_Task description:_ From the text on Donald Clelland's analysis of commodity chains, list every level of the production hierarchy, going from the lowest part up to the top.

_Passage shown:_

=== Begin Enclosure ===

Introduction
Donald Clelland is an American sociologist with over 30 years of research and teaching experience, yet with a fairly small number of published works covering the subject of World-Systems Analysis. His existing works and drafts published over the last decade bring the World-Systems Analysis back to its radical roots basing itself on new research.
Clelland’s main subjects cover analysis of commodity chains with a special focus on the role of female labour. Due to this feminist perspective, he refers to commodity chains as Gendered commodity chains.
Although it has the word “chain” in its name, commodity chains are in fact networks of production consisting of a number of geographically distributed producers, each of whom produces a single component of the final product. Every producer in the network is a node, and the distribution of nodes forms a hierarchy akin to core-periphery relationship. For example, the producers of raw materials are to be found in the lowest part of the production hierarchy, just as they happen to be on the periphery of the world-system. Above them are the producers that process the raw materials, then those who produce individual components, followed by the ones that assemble the components into final product that is delivered to the company on top of the hierarchy that maintains control over the commodity chain, owns the final product and markets it. This company is typically a corporation based in a core country.
Clelland focuses on the process of creation of value in each node and its transfer to the last node in the chain. For this reason, he describes commodity chains as surplus extraction chains. This question had been posed by Wallerstein in the 70s when he first formulated the concept of commodity chains.
The key elements of his analysis are:
- surplus drain,
- bright value, and
- dark value.
Surplus Drain
Economic Surplus
Although Marxism is one of the foundations of the World-Systems Analysis, its theorists often criticise and modify Marx’s economic model. That is also the case with Clelland who presents his theory of surplus drain through modification of Marx’s labour theory of value.
Marx’s model supposes that the source of surplus value is to be found in the difference between the value created by the worker and the value of reproduction of his labour force. The logical outcome of that assumption is that the wage covers the costs of survival of the worker and his family[1]. Yet, this does not correspond to the existing situation in the periphery where labour is not completely proletarianised[2].
As an alternative to Marx’s model, Clelland uses Baran’s and Sweezy’s concept of economic surplus. Baran’s definition of surplus is shortly: “The difference between what society produces and the costs of producing it.” Baran’s concept of surplus is not to be mixed up with Marx’s concept of surplus value: economic surplus is a part of the surplus value that is being accumulated, hence it does not include capitalist consumption, state expenses for administration, defence, repressive apparatus, etc. Defined in such a way, this concept is more flexible as it allows for analysis of additional cases which do not fit into the classic model that Marx devised. For example: unpaid labour, underpaid labour, ecological degradation as a source of value, etc.[3] It would be wrong to claim that Marx did not contemplate those cases, however he did not include them into his abstract model as he considered them to be precapitalist features.

=== End Enclosure ===

_Material provided:_

=== Begin Enclosure ===

Relaxed structures from a DFT study of these cases:
- the Cu-C pair (Cu on Ir's site and interstitial C) in Ir (Fm-3m); 108-site supercell
- Cu on Ir's site in Ir (Fm-3m); 108-site supercell
- interstitial C in Ir (Fm-3m); 108-site supercell

They can include metastable forms, forms that only their symmetry keeps from distorting, and reference structures, such as a clean host or a free molecule. Many lattices were held, and may come from another functional. Learned potentials proposed many of the starting structures, and made any amorphous part.

A supercell with Cu in place of Ir (1 Cu and 107 Ir atoms), relaxed in r2SCAN:
108
Lattice="0 -11.5579 0 -11.5579 0 0 0 0 -11.5579" pbc="T T T"
Ir 0 -11.555 -11.555
Ir -9.635 -9.632 -11.555
Ir -1.923 -9.632 -11.555
Ir 0 -7.708 -11.555
Ir -9.635 -11.555 -9.632
Ir -1.923 -11.555 -9.632
Ir -7.716 -9.632 -9.632
Ir -3.841 -9.632 -9.632
Cu 0 -9.632 -9.632
Ir -9.635 -7.708 -9.632
Ir -5.779 -7.705 -9.632
Ir -1.923 -7.708 -9.632
Ir -7.71 -5.784 -9.632
Ir -3.848 -5.784 -9.632
Ir 0 -5.79 -9.632
Ir -9.631 -3.853 -9.632
Ir -5.779 -3.853 -9.632
Ir -1.927 -3.853 -9.632
Ir -7.71 -1.921 -9.632
Ir -3.848 -1.921 -9.632
Ir 0 -1.915 -9.632
Ir -5.779 0 -9.632
Ir 0 -11.555 -7.708
Ir -9.635 -9.632 -7.708
Ir -5.779 -9.632 -7.705
Ir -1.923 -9.632 -7.708
Ir -7.706 -7.705 -7.705
Ir -3.852 -7.705 -7.705
Ir 0 -7.708 -7.708
Ir -9.631 -5.78 -7.705
Ir -5.779 -5.777 -7.705
Ir -1.927 -5.78 -7.705
Ir -7.704 -3.853 -7.705
Ir -3.854 -3.853 -7.705
Ir 0 -3.853 -7.705
Ir -9.631 -1.925 -7.705
Ir -5.779 -1.928 -7.705
Ir -1.927 -1.925 -7.705
Ir -7.706 0 -7.705
Ir -3.852 0 -7.705
Ir -7.71 -9.632 -5.784
Ir -3.848 -9.632 -5.784
Ir 0 -9.632 -5.79
Ir -9.631 -7.705 -5.78
Ir -5.779 -7.705 -5.777
Ir -1.927 -7.705 -5.78
Ir -7.705 -5.779 -5.779
Ir -3.853 -5.779 -5.779
Ir 0 -5.784 -5.784
Ir -9.631 -3.853 -5.777
Ir -5.779 -3.853 -5.779
Ir -1.927 -3.853 -5.777
Ir -7.705 -1.926 -5.779
Ir -3.853 -1.926 -5.779
Ir 0 -1.921 -5.784
Ir -9.631 0 -5.78
Ir -5.779 -0.001 -5.777
Ir -1.927 0 -5.78
Ir -9.631 -9.632 -3.853
Ir -5.779 -9.632 -3.853
Ir -1.927 -9.632 -3.853
Ir -7.704 -7.705 -3.853
Ir -3.854 -7.705 -3.853
Ir 0 -7.705 -3.853
Ir -9.631 -5.777 -3.853
Ir -5.779 -5.779 -3.853
Ir -1.927 -5.777 -3.853
Ir -7.705 -3.853 -3.853
Ir -3.853 -3.853 -3.853
Ir 0 -3.853 -3.853
Ir -9.631 -1.928 -3.853
Ir -5.779 -1.927 -3.853
Ir -1.927 -1.928 -3.853
Ir -7.704 -0.001 -3.853
Ir -3.854 -0.001 -3.853
Ir 0 0 -3.853
Ir -7.71 -9.632 -1.921
Ir -3.848 -9.632 -1.921
Ir 0 -9.632 -1.915
Ir -9.631 -7.705 -1.925
Ir -5.779 -7.705 -1.928
Ir -1.927 -7.705 -1.925
Ir -7.705 -5.779 -1.926
Ir -3.853 -5.779 -1.926
Ir 0 -5.784 -1.921
Ir -9.631 -3.853 -1.928
Ir -5.779 -3.853 -1.927
Ir -1.927 -3.853 -1.928
Ir -7.705 -1.926 -1.926
Ir -3.853 -1.926 -1.926
Ir 0 -1.921 -1.921
Ir -9.631 0 -1.925
Ir -5.779 -0.001 -1.928
Ir -1.927 0 -1.925
Ir -5.779 -9.632 0
Ir -7.706 -7.705 0
Ir -3.852 -7.705 0
Ir -9.631 -5.78 0
Ir -5.779 -5.777 -0.001
Ir -1.927 -5.78 0
Ir -7.704 -3.853 -0.001
Ir -3.854 -3.853 -0.001
Ir 0 -3.853 0
Ir -9.631 -1.925 0
Ir -5.779 -1.928 -0.001
Ir -1.927 -1.925 0
Ir -7.706 0 0
Ir -3.852 0 0

A supercell with Cu in place of Ir and interstitial C (1 C, 1 Cu and 107 Ir atoms), relaxed in r2SCAN:
109
Lattice="0 -11.5579 0 -11.5579 0 0 0 0 -11.5579" pbc="T T T"
Ir -5.779 -9.632 -11.556
Ir 0 -3.853 -11.556
Cu 0 -9.632 -9.747
Ir -9.614 -7.687 -9.659
Ir -1.944 -7.687 -9.659
Ir -9.614 -0.018 -9.659
Ir -1.944 -0.018 -9.659
Ir -7.708 -9.632 -9.647
Ir -3.85 -9.632 -9.647
Ir -5.779 -7.701 -9.639
Ir -7.701 -5.774 -9.632
Ir -3.857 -5.774 -9.632
Ir 0 -5.781 -9.647
Ir -9.628 -3.853 -9.639
Ir -5.779 -3.853 -9.63
Ir -1.93 -3.853 -9.639
Ir -7.701 -1.931 -9.632
Ir -3.857 -1.931 -9.632
Ir 0 -1.924 -9.647
Ir -5.779 -0.004 -9.639
Ir -9.541 -9.632 -7.72
Ir -5.779 -9.632 -7.708
Ir -2.017 -9.632 -7.72
C 0 -9.632 -7.709
Ir -7.701 -7.702 -7.705
Ir -3.857 -7.702 -7.705
Ir 0 -7.615 -7.72
Ir -9.628 -5.775 -7.705
Ir -5.779 -5.782 -7.706
Ir -1.93 -5.775 -7.705
Ir -7.709 -3.853 -7.706
Ir -3.849 -3.853 -7.706
Ir 0 -3.853 -7.708
Ir -9.628 -1.93 -7.705
Ir -5.779 -1.923 -7.706
Ir -1.93 -1.93 -7.705
Ir 0 -0.091 -7.72
Ir -7.701 -0.003 -7.705
Ir -3.857 -0.003 -7.705
Ir -7.691 -9.632 -5.764
Ir -3.867 -9.632 -5.764
Ir -9.606 -7.68 -5.755
Ir -5.779 -7.701 -5.776
Ir -1.952 -7.68 -5.755
Ir -7.7 -5.774 -5.781
Ir -3.858 -5.774 -5.781
Ir 0 -5.765 -5.764
Ir -9.627 -3.853 -5.776
Ir -5.779 -3.853 -5.782
Ir -1.931 -3.853 -5.776
Ir -7.7 -1.932 -5.781
Ir -3.858 -1.932 -5.781
Ir 0 -1.94 -5.764
Ir -9.606 -0.026 -5.755
Ir -5.779 -0.005 -5.776
Ir -1.952 -0.026 -5.755
Ir 0 -9.632 -5.683
Ir -5.779 -5.776 -3.852
Ir -7.702 -3.853 -3.852
Ir -3.856 -3.853 -3.852
Ir -5.779 -1.929 -3.852
Ir -9.624 -9.632 -3.844
Ir -5.779 -9.632 -3.847
Ir -1.934 -9.632 -3.844
Ir -7.7 -7.703 -3.848
Ir -3.858 -7.703 -3.848
Ir 0 -7.698 -3.844
Ir -9.629 -5.773 -3.848
Ir -1.929 -5.773 -3.848
Ir 0 -3.853 -3.847
Ir -9.629 -1.932 -3.848
Ir -1.929 -1.932 -3.848
Ir -7.7 -0.002 -3.848
Ir -3.858 -0.002 -3.848
Ir 0 -0.008 -3.844
Ir -7.705 -9.632 -1.928
Ir -3.853 -9.632 -1.928
Ir 0 -9.632 -1.912
Ir -9.626 -7.7 -1.922
Ir -5.779 -7.705 -1.928
Ir -1.932 -7.7 -1.922
Ir -7.704 -5.777 -1.925
Ir -3.854 -5.777 -1.925
Ir 0 -5.779 -1.928
Ir -9.631 -3.853 -1.928
Ir -5.779 -3.853 -1.928
Ir -1.927 -3.853 -1.928
Ir -7.704 -1.928 -1.925
Ir -3.854 -1.928 -1.925
Ir 0 -1.927 -1.928
Ir -9.626 -0.006 -1.922
Ir -5.779 -0.001 -1.928
Ir -1.932 -0.006 -1.922
Ir -9.629 -9.632 -0.01
Ir -1.929 -9.632 -0.01
Ir -7.703 -7.704 -0.005
Ir -3.855 -7.704 -0.005
Ir 0 -7.702 -0.01
Ir -9.631 -5.777 -0.005
Ir -5.779 -5.775 -0.004
Ir -1.927 -5.777 -0.005
Ir -7.701 -3.853 -0.004
Ir -3.856 -3.853 -0.004
Ir -9.631 -1.929 -0.005
Ir -5.779 -1.93 -0.004
Ir -1.927 -1.929 -0.005
Ir -7.703 -0.001 -0.005
Ir -3.855 -0.001 -0.005
Ir 0 -0.003 -0.01

A supercell with Cu in place of Ir and interstitial C (1 C, 1 Cu and 107 Ir atoms), relaxed in r2SCAN:
109
Lattice="0 -11.5579 0 -11.5579 0 0 0 0 -11.5579" pbc="T T T"
Ir -7.693 -9.658 -9.658
Cu -0.026 -9.657 -9.657
Ir -9.648 -7.721 -9.74
Ir -7.679 -5.753 -9.657
Ir -0.026 -5.766 -9.658
Ir -3.842 -9.639 -9.639
Ir -5.77 -7.706 -9.639
Ir -1.938 -7.706 -9.645
Ir -3.851 -5.776 -9.637
Ir -9.633 -3.843 -9.639
Ir -5.771 -3.845 -9.631
Ir -1.931 -3.848 -9.632
Ir -7.702 -1.925 -9.637
Ir -3.851 -1.925 -9.629
Ir -0.007 -1.916 -9.639
Ir -9.632 -0.012 -9.645
Ir -5.775 -0.005 -9.632
Ir -1.926 0 -9.632
Ir -9.648 -9.74 -7.721
Ir -5.77 -9.639 -7.706
Ir -1.938 -9.645 -7.706
C -9.643 -7.717 -7.717
Ir -7.603 -7.705 -7.705
Ir -3.85 -7.704 -7.704
Ir -0.108 -7.721 -7.721
Ir -5.77 -5.77 -7.704
Ir -1.934 -5.773 -7.704
Ir -9.632 -5.677 -7.705
Ir -3.853 -3.855 -7.703
Ir -7.696 -3.844 -7.704
Ir -0.008 -3.843 -7.706
Ir -9.63 -1.924 -7.704
Ir -5.781 -1.927 -7.703
Ir -1.925 -1.926 -7.705
Ir -7.699 -0.007 -7.704
Ir -3.852 0.001 -7.705
Ir -0.013 -0.012 -7.706
Ir -7.679 -9.657 -5.753
Ir -0.026 -9.658 -5.766
Ir -3.851 -9.637 -5.776
Ir -5.77 -7.704 -5.77
Ir -1.934 -7.704 -5.773
Ir -7.68 -5.754 -5.754
Ir -3.85 -5.773 -5.773
Ir -0.025 -5.753 -5.753
Ir -9.631 -3.844 -5.77
Ir -5.773 -3.847 -5.777
Ir -1.931 -3.847 -5.777
Ir -7.699 -1.924 -5.773
Ir -3.852 -1.926 -5.782
Ir -0.006 -1.925 -5.776
Ir -9.63 -0.007 -5.773
Ir -5.774 -0.005 -5.777
Ir -1.934 -0.007 -5.78
Ir -9.632 -7.705 -5.677
Ir -3.853 -7.703 -3.855
Ir -3.853 -3.85 -3.85
Ir -9.63 -1.927 -3.855
Ir -5.776 -1.926 -3.85
Ir -1.93 -1.927 -3.85
Ir -3.854 -0.004 -3.85
Ir -9.633 -9.639 -3.843
Ir -5.771 -9.631 -3.845
Ir -1.931 -9.632 -3.848
Ir -7.696 -7.704 -3.844
Ir -0.008 -7.706 -3.843
Ir -9.631 -5.77 -3.844
Ir -5.773 -5.777 -3.847
Ir -1.931 -5.777 -3.847
Ir -7.703 -3.847 -3.847
Ir 0.001 -3.845 -3.845
Ir -7.703 -0.005 -3.847
Ir 0 -0.005 -3.848
Ir -7.702 -9.637 -1.925
Ir -3.851 -9.629 -1.925
Ir -0.007 -9.639 -1.916
Ir -9.63 -7.704 -1.924
Ir -5.781 -7.703 -1.927
Ir -1.925 -7.705 -1.926
Ir -7.699 -5.773 -1.924
Ir -3.852 -5.782 -1.926
Ir -0.006 -5.776 -1.925
Ir -9.63 -3.855 -1.927
Ir -5.776 -3.85 -1.926
Ir -1.93 -3.85 -1.927
Ir -11.555 -1.925 -1.925
Ir -7.708 -1.926 -1.926
Ir -3.851 -1.925 -1.925
Ir -9.632 0.001 -1.926
Ir -5.776 -0.004 -1.927
Ir -1.929 -0.002 -1.924
Ir -9.632 -9.645 -0.012
Ir -5.775 -9.632 -0.005
Ir -1.926 -9.632 0
Ir -7.699 -7.704 -0.007
Ir -3.852 -7.705 0.001
Ir -0.013 -7.706 -0.012
Ir -9.63 -5.773 -0.007
Ir -5.774 -5.777 -0.005
Ir -1.934 -5.78 -0.007
Ir -3.854 -3.85 -0.004
Ir -7.703 -3.847 -0.005
Ir 0 -3.848 -0.005
Ir -9.632 -1.926 0.001
Ir -5.776 -1.927 -0.004
Ir -1.929 -1.924 -0.002
Ir -7.706 -0.007 -0.007
Ir -3.85 -0.002 -0.002
Ir 0 0 0

A supercell with Cu in place of Ir and interstitial C (1 C, 1 Cu and 107 Ir atoms), relaxed in r2SCAN:
109
Lattice="0 -11.5579 0 -11.5579 0 0 0 0 -11.5579" pbc="T T T"
Ir -1.922 -9.632 -11.553
Ir -7.704 -3.853 -11.556
Ir -7.716 -9.632 -9.74
Cu -0.026 -9.632 -9.655
Ir -9.662 -7.682 -9.657
Ir -5.754 -7.682 -9.657
Ir -9.662 -0.023 -9.657
Ir -5.754 -0.024 -9.657
Ir -3.832 -9.632 -9.64
Ir -1.92 -7.702 -9.636
Ir -7.708 -5.771 -9.64
Ir -3.845 -5.777 -9.632
Ir -0.006 -5.785 -9.633
Ir -9.64 -3.853 -9.637
Ir -5.774 -3.853 -9.639
Ir -1.925 -3.853 -9.629
Ir -7.708 -1.934 -9.64
Ir -3.845 -1.928 -9.632
Ir -0.006 -1.921 -9.633
Ir -1.92 -0.003 -9.636
Ir -9.76 -9.632 -7.737
C -7.726 -9.632 -7.699
Ir -5.678 -9.632 -7.706
Ir -1.921 -9.632 -7.709
Ir -3.841 -7.698 -7.705
Ir -0.01 -7.697 -7.709
Ir -7.708 -7.601 -7.704
Ir -9.64 -5.772 -7.702
Ir -5.77 -5.769 -7.705
Ir -1.928 -5.781 -7.705
Ir -11.557 -3.853 -7.706
Ir -7.704 -3.853 -7.705
Ir -3.856 -3.853 -7.705
Ir -9.64 -1.933 -7.702
Ir -5.77 -1.937 -7.705
Ir -1.928 -1.924 -7.705
Ir -7.708 -0.104 -7.704
Ir -3.841 -0.007 -7.705
Ir -0.01 -0.008 -7.709
Ir -3.84 -9.632 -5.774
Ir -0.007 -9.632 -5.785
Ir -9.654 -7.683 -5.756
Ir -5.754 -7.681 -5.754
Ir -1.927 -7.698 -5.774
Ir -7.706 -5.77 -5.77
Ir -3.847 -5.773 -5.779
Ir -0.006 -5.775 -5.78
Ir -9.637 -3.853 -5.771
Ir -5.773 -3.853 -5.772
Ir -1.928 -3.853 -5.781
Ir -7.706 -1.935 -5.77
Ir -3.847 -1.932 -5.779
Ir -0.006 -1.93 -5.78
Ir -9.654 -0.022 -5.756
Ir -5.754 -0.025 -5.754
Ir -1.927 -0.007 -5.774
Ir -7.701 -9.632 -5.663
Ir -1.924 -9.632 -3.855
Ir -1.927 -5.776 -3.85
Ir -7.704 -3.853 -3.855
Ir -3.852 -3.853 -3.851
Ir -0.002 -3.853 -3.85
Ir -1.927 -1.93 -3.85
Ir -9.641 -9.632 -3.843
Ir -5.764 -9.632 -3.837
Ir -7.702 -7.695 -3.842
Ir -3.847 -7.703 -3.846
Ir -0.005 -7.706 -3.848
Ir -9.632 -5.773 -3.847
Ir -5.779 -5.774 -3.847
Ir -9.632 -1.933 -3.847
Ir -5.779 -1.932 -3.847
Ir -7.702 -0.01 -3.842
Ir -3.847 -0.002 -3.846
Ir -0.005 0 -3.848
Ir -1.926 -11.555 -1.924
Ir -11.556 -9.632 -1.915
Ir -7.708 -9.632 -1.923
Ir -3.851 -9.632 -1.923
Ir -9.637 -7.698 -1.924
Ir -5.772 -7.698 -1.926
Ir -1.926 -7.708 -1.924
Ir -7.706 -5.78 -1.925
Ir -3.85 -5.777 -1.926
Ir -0.003 -5.779 -1.925
Ir -9.628 -3.853 -1.929
Ir -5.782 -3.853 -1.927
Ir -1.928 -3.853 -1.928
Ir -7.706 -1.925 -1.925
Ir -3.85 -1.929 -1.926
Ir -0.003 -1.926 -1.925
Ir -9.637 -0.007 -1.924
Ir -5.772 -0.008 -1.926
Ir -9.645 -9.632 -0.004
Ir -5.771 -9.632 -0.009
Ir -7.708 -7.696 -0.01
Ir -3.845 -7.704 -0.005
Ir -0.004 -7.706 -0.002
Ir -9.632 -5.773 -0.007
Ir -5.779 -5.772 -0.005
Ir -1.928 -5.778 -0.003
Ir -3.852 -3.853 -0.003
Ir -0.003 -3.853 -0.002
Ir -9.632 -1.932 -0.007
Ir -5.779 -1.933 -0.005
Ir -1.928 -1.927 -0.003
Ir -7.708 -0.009 -0.01
Ir -3.845 -0.001 -0.005
Ir -0.004 0.001 -0.002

=== End Enclosure ===

_Expected answer:_
- The producers of raw materials
- The producers that process the raw materials
- The producers of individual components
- The producers that assemble the components into the final product
- The company on top of the hierarchy, which maintains control over the commodity chain, owns the final product and markets it